"W. Norris Clarke offers a four-part definition of what constitutes a human substance:
(1) it has the aptitude to exist in itself and not as a part of any other being; (2) it is the unifying center of all the various attributes and properties that belong to it at any one moment; (3) if the being persists as the same indivi- dual throughout a process of change, it is the substance which is the abiding, unifying center of the being across time; (4) it has an intrinsic dynamic orientation toward self-expressive action, toward self-communication with others, as the crown of its perfection, as its very raison d’être . . . (1991, p. 105)"

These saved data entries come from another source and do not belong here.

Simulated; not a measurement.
{"formula": "Ba2AlH7", "space_group": "C2/c", "property": "band gap under pressure", "method": {"name": "r²SCAN, from cells of slightly less and more volume with the shape and atoms relaxed, at 0 K", "program": "dft", "known_error": "In our tests of r²SCAN on nine mostly stiff crystals without moments, the gap's dE/d ln V was on average 1.0 eV from the measured one and its dE/dP 7 meV per GPa, though a soft crystal's error per GPa can be many times that."}, "notes": ["The remaining notes are on the crystal's structure and ground state.", "The gap in r²SCAN is typically 20 to 30% too narrow, by our tests."], "caution": "Some of these results are doubtful; see the notes after them.", "values": {"gap_slope_with_pressure_meV_per_GPa": 10.7, "gap_slope_with_log_volume_eV": -0.37, "least_direct_gap_slope_with_log_volume_eV": -0.28, "hydrostatic_bulk_modulus_GPa": 34.3}, "structure": {"cell": {"a": 14.207, "b": 10.218, "c": 8.542, "beta": 114.83}, "sites": [["Ba", "8f", 0.0935, 0.1646, 0.0181], ["Ba", "8f", 0.1435, 0.4247, 0.4779], ["Al", "8f", 0.1759, 0.1441, 0.7006], ["H", "8f", 0.0572, 0.3965, 0.1252], ["H", "8f", 0.082, 0.0437, 0.717], ["H", "8f", 0.1008, 0.1518, 0.478], ["H", "8f", 0.1019, 0.2791, 0.7213], ["H", "8f", 0.2347, 0.2534, 0.3261], ["H", "8f", 0.2414, 0.0049, 0.6845], ["H", "8f", 0.2512, 0.3558, 0.0787]], "relaxed_in": "r²SCAN", "starting_structure": "a measured one, of the deuterated compound, from the Crystallography Open Database"}, "ground_state": {"method": "r²SCAN", "program": "dft", "energy_above_hull_meV_per_atom": 0, "band_gap_eV": 3.47, "magnetic_order": "none"}, "notes_on_the_results": {"notes": ["With 2% less and more volume (steps of 0.02 in ln V), and the shape and atoms relaxed, the pressure changes by +0.71 and −0.66 GPa, which is a bulk modulus of 34.3 GPa. Each 1% of volume changes a by 0.27%, b by 0.40% and c by 0.34%, and the angles too.", "The r²SCAN gap changes by +7 meV when squeezed and by −8 meV when stretched, so dE/d ln V is −0.37 eV and dE/dP is 10.7 meV per GPa.", "The least direct gap changes by +5 meV when squeezed and by −6 meV when stretched, so its dE/d ln V is −0.28 eV and its dE/dP is 8.2 meV per GPa.", "A slope of under 1 eV in the volume is within the method's error, so even its sign is unsure."]}, "run_times": {"this_property": ["r²SCAN relaxation in a fixed cell, 7 runs (40 atoms, 75 k-points): from 15 s (1 step) to 36 s (4 steps) on 16 vCPUs (AMD EPYC), summing to 2.8 min.", "r²SCAN single point with band energies, 3 runs (40 atoms, 24 k-points, bands at 44 k-points): 13 to 19 s each on 16 vCPUs (AMD EPYC), summing to 46 s.", "Together these used 57 vCPU-minutes."]}}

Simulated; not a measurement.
{"formula": "C12H8AgN2O4", "space_group": "P2_1/c", "property": "band gap and magnetic moments under pressure", "method": {"name": "r²SCAN+rVV10, from cells of slightly less and more volume with the shape and atoms relaxed, at 0 K", "program": "dft", "known_error": "In our tests of r²SCAN on nine mostly stiff crystals without moments, the gap's dE/d ln V was on average 1.0 eV from the measured one and its dE/dP 7 meV per GPa, though a soft crystal's error per GPa can be many times that, and those tests say nothing of a magnet's slopes."}, "notes": ["Its molecules, chains or layers are only weakly bound to one another, so the modulus, and any slope per GPa, is rough.", "The remaining notes are on the crystal's structure and ground state.", "Without a U, the gap in r²SCAN+rVV10 of a compound with moments on an open d shell can be several times too narrow.", "r²SCAN+rVV10 can choose the wrong magnetic order, or give one to a crystal that really has none."], "caution": "Some of these results are doubtful; see the notes after them.", "structure": {"cell": {"a": 4.938, "b": 7.664, "c": 14.468, "beta": 102.93}, "sites": [["Ag", "2a", 0, 0, 0], ["C", "4e", 0.1532, 0.1863, 0.8294], ["C", "4e", 0.1776, 0.1906, 0.1731], ["C", "4e", 0.2949, 0.2092, 0.2777], ["C", "4e", 0.3806, 0.6447, 0.0772], ["C", "4e", 0.4672, 0.2481, 0.9695], ["C", "4e", 0.4678, 0.6221, 0.1743], ["O", "4e", 0.0077, 0.7094, 0.8676], ["O", "4e", 0.2792, 0.0632, 0.134], ["N", "4e", 0.2372, 0.1657, 0.9231], ["H", "4e", 0.0356, 0.6205, 0.7057], ["H", "4e", 0.1965, 0.5811, 0.0366], ["H", "4e", 0.3539, 0.5389, 0.2127], ["H", "4e", 0.4707, 0.7274, 0.4547]], "relaxed_in": "r²SCAN+rVV10", "starting_structure": "a measured one from the Crystallography Open Database"}, "values": {"gap_slope_with_pressure_meV_per_GPa": -5.1, "gap_slope_with_log_volume_eV": 0.08, "least_direct_gap_slope_with_log_volume_eV": 0.08, "log_moment_slope_with_log_volume": null, "hydrostatic_bulk_modulus_GPa": 15.8}, "ground_state": {"method": "r²SCAN+rVV10", "program": "dft", "energy_above_hull_meV_per_atom": 279, "band_gap_eV": 0.96, "magnetic_order": "antiferromagnetic"}, "notes_on_the_results": {"notes": ["With 2% less and more volume (steps of 0.02 in ln V), and the shape and atoms relaxed, in the same magnetic order, the pressure changes by +0.34 and −0.29 GPa, which is a bulk modulus of 15.8 GPa. Each 1% of volume changes a by 0.28%, b by 0.87% and c by −0.20%, and the angles too.", "The r²SCAN+rVV10 gap changes by −2 meV when squeezed and by +2 meV when stretched, so dE/d ln V is 0.08 eV and dE/dP is −5.1 meV per GPa.", "The least direct gap changes by −2 meV when squeezed and by +2 meV when stretched, so its dE/d ln V is 0.08 eV and its dE/dP is −5.3 meV per GPa.", "The moments are too weak for a slope, at 0.043 μB per atom. From the squeezed cell to the stretched one, the integral of the spin density's size is 0.043, 0.043 and 0.043 μB per atom.", "A slope of under 1 eV in the volume is within the method's error, so even its sign is unsure.", "The remaining notes are on the crystal's structure and ground state.", "Its volume ends 5% smaller than in the measured structure from which it began. The calculation leaves out thermal and zero-point expansion."]}, "run_times": {"this_property": ["r²SCAN+rVV10 relaxation in a fixed cell, 9 runs (54 atoms, 72 k-points, spin-polarised): from 61 s (2 steps) to 2.6 min (8 steps) on 16 vCPUs (AMD EPYC), summing to 17 min.", "r²SCAN+rVV10 single point with band energies, 3 runs (54 atoms, 72 k-points, bands at 44 k-points, spin-polarised): 48 to 54 s each on 16 vCPUs (AMD EPYC), summing to 2.5 min.", "Together these used 5.2 vCPU-hours."]}}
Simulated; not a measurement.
{"formula": "La2YPt4Ga3", "space_group": "P-4m2", "property": "electric field gradients and quadrupole couplings", "method": {"name": "r²SCAN", "program": "our DFT code", "known_error": "In our tests on 74 crystals, 83 quadrupole couplings of various elements lay typically 10% from the measured ones, and within 25% four times in five, though small ones can be far off."}, "notes": ["The gradients are for atoms at rest. Vzz is the tensor's principal value of largest size. A coupling is the size of eQVzz/h, for the isotope's tabulated quadrupole moment Q (Stone, IAEA, INDC(NDS)-0833, 2021). A site's number counts its element's sites in the structure's order. The gradients are calculated with harder PAW data than usual, which can change the gradients at elements other than Pt by about a tenth.", "Spin–orbit coupling is left out, which can move the gradients at and beside Pt. In our tests it moved some heavy elements' by next to nothing, and Bi's in Bi₂Se₃ by over half."], "caution": "Some of these results are doubtful; see the notes after them.", "structure": {"cell": {"a": 4.313, "c": 11.248}, "sites": [["La", "2g", 0, 0.5, 0.2709], ["Y", "1a", 0, 0, 0], ["Pt", "1c", 0.5, 0.5, 0.5], ["Pt", "1d", 0, 0, 0.5], ["Pt", "2g", 0, 0.5, 0.8421], ["Ga", "1b", 0.5, 0.5, 0], ["Ga", "2g", 0, 0.5, 0.6192]], "relaxed_in": "r²SCAN", "starting_structure": "a calculated one from the Alexandria database"}, "values": {"sites": {"La": {"Vzz_1e21_V_per_m2": 6.97, "asymmetry": 0.56, "isotope": "139La", "quadrupole_coupling_size_MHz": 34.7, "highest_NQR_line_MHz": 7.2}, "Y": {"Vzz_1e21_V_per_m2": 6.96, "asymmetry": 0.0}, "Ga1": {"Vzz_1e21_V_per_m2": 1.78, "asymmetry": 0.0, "isotope": "69Ga", "quadrupole_coupling_size_MHz": 7.35, "highest_NQR_line_MHz": 3.67}, "Ga2": {"Vzz_1e21_V_per_m2": -3.31, "asymmetry": 0.2, "isotope": "69Ga", "quadrupole_coupling_size_MHz": 13.7, "highest_NQR_line_MHz": 6.89}}}, "ground_state": {"method": "r²SCAN", "program": "our DFT code", "energy_above_hull_meV_per_atom": 77, "magnetic_order": "none"}, "notes_on_the_results": {"notes": ["At Pt1, a coarser mesh of k-points changes the gradient by 7%.", "At Pt2, a coarser mesh of k-points changes the gradient by 13%.", "By Löwdin's projections, Pt1's d orbitals hold 9.00 electrons, and dxy + dx²−y² − (dxz + dyz)/2 − dz² is −0.05, with z along the axis of Vzz; Pt2's d orbitals hold 8.99 electrons, and dxy + dx²−y² − (dxz + dyz)/2 − dz² is −0.02, with z along the axis of Vzz; Pt3's d orbitals hold 8.99 electrons, and dxy + dx²−y² − (dxz + dyz)/2 − dz² is −0.01, with z along the axis of Vzz. These counts move charge from anions to cations, so they compare only between sites with like neighbours, and to about 0.03 electron. A positive imbalance makes Vzz more positive, but uneven p orbitals, which aren't counted, often outweigh it.", "The gradient at Pt1, Pt2 and Pt3 is what is left of large parts that cancel. In our repeats of gradients over 0.3 × 10²¹ V/m² that passed our other checks, our DFT code's and VASP's sizes differed by over a quarter at 3 of 36 sites of Pd and 12 of 55 of Pt.", "At La, Y, Ga1 and Ga2, a coarser mesh of k-points may change the gradient by up to a quarter, or by 0.04 × 10²¹ V/m² where it is small."]}, "run_times": {"this_property": ["Our DFT code, r²SCAN single point with electric field gradients, 2 runs (10 atoms, 800 eV cutoff): 71 s (968 k-points) and 3.9 min (1,960 k-points) on 16 vCPUs (Intel Xeon).", "Our DFT code, r²SCAN single point (10 atoms, 384 k-points): 79 s on 4 vCPUs (Intel Xeon).", "Together these used 87 vCPU-minutes."]}}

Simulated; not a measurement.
{"formula": "Ba4Y2Cu7O15", "space_group": "Cmmm", "property": "magnetic moments under pressure", "method": {"name": "r²SCAN, from cells of slightly less and more volume with the shape and atoms relaxed, at 0 K", "program": "dft", "known_error": "In our tests of r²SCAN on three strongly magnetic metals, the net moment's fall with pressure was within 12% of the measured one in two of them, but three times too small in YFe₂, and in 29 crystals whose d ln m/d ln V was 1 or more, another meta-GGA found no magnetic order in half, and typically differed by a factor of two in the rest."}, "notes": ["The remaining notes are on the crystal's structure and ground state.", "Without a U, r²SCAN can turn an insulating oxide or halide with moments into a metal.", "r²SCAN can give a metal moments that are too large, or that the real one lacks, and can choose the wrong order."], "values": {"log_moment_slope_with_log_volume": 0.48, "hydrostatic_bulk_modulus_GPa": 117}, "structure": {"cell": {"a": 3.84, "b": 50.341, "c": 3.864}, "sites": [["Ba", "4i", 0, 0.042, 0], ["Ba", "4i", 0, 0.188, 0], ["Y", "4i", 0, 0.1152, 0], ["Cu", "2c", 0.5, 0, 0.5], ["Cu", "4j", 0, 0.27, 0.5], ["Cu", "4j", 0, 0.3518, 0.5], ["Cu", "4j", 0, 0.4182, 0.5], ["O", "2b", 0.5, 0, 0], ["O", "4i", 0, 0.3558, 0], ["O", "4i", 0, 0.4125, 0], ["O", "4j", 0, 0.0869, 0.5], ["O", "4j", 0, 0.1434, 0.5], ["O", "4j", 0, 0.2328, 0.5], ["O", "4j", 0, 0.3061, 0.5], ["O", "4j", 0, 0.4632, 0.5]], "relaxed_in": "r²SCAN", "starting_structure": "a calculated one from the Materials Project"}, "ground_state": {"method": "r²SCAN", "program": "dft", "energy_above_hull_meV_per_atom": 4, "magnetic_order": "antiferromagnetic"}, "notes_on_the_results": {"notes": ["With 2% less and more volume (steps of 0.02 in ln V), and the shape and atoms relaxed, in the same magnetic order, the pressure changes by +2.48 and −2.18 GPa, which is a bulk modulus of 117 GPa. Each 1% of volume changes a by 0.16%, b by 0.56% and c by 0.29%.", "The integral of the spin density's size, which is 0.09 μB per atom, changes by −1.12% when squeezed and by +0.81% when stretched, so d ln m/d ln V is 0.48."]}, "run_times": {"this_property": ["r²SCAN relaxation in a fixed cell, 9 runs (56 atoms, 128 k-points, spin-polarised): from 4.2 min (3 steps) to 7.5 min (6 steps) on 16 vCPUs (AMD EPYC), summing to 53 min."]}}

In your free time today, perhaps during a commute or while you're eating lunch or enjoying a cup of coffee (also known at my house as "a cup of deliverance"), try a simple thinking exercise. Read the definition in full. Then, think of either yourself or someone close to you (it is easy for me to think of one of my children). Read each part of the definition, and reword it so as to describe the person on your mind.
For example: I read, "It has the aptitude to exist in itself and not as a part of any other being." Then I thought of my 6-year-old daughter, Neely, and said to myself, "Neely exists in and of herself. She is not a part of me or anybody or anything else." I did the same for each part of the definition.
Next time you're in a public place, look around and find a stranger, and recall your rewording of the definition. Apply it to someone else.
Doing this, though it may seem simplistic and elementary, will help you formulate ways to communicate these truths in the future. It will also transform your thinking about the matter from academic wording that's "out there," to someone near and dear, and to each and every person around you. Including the unborn ones.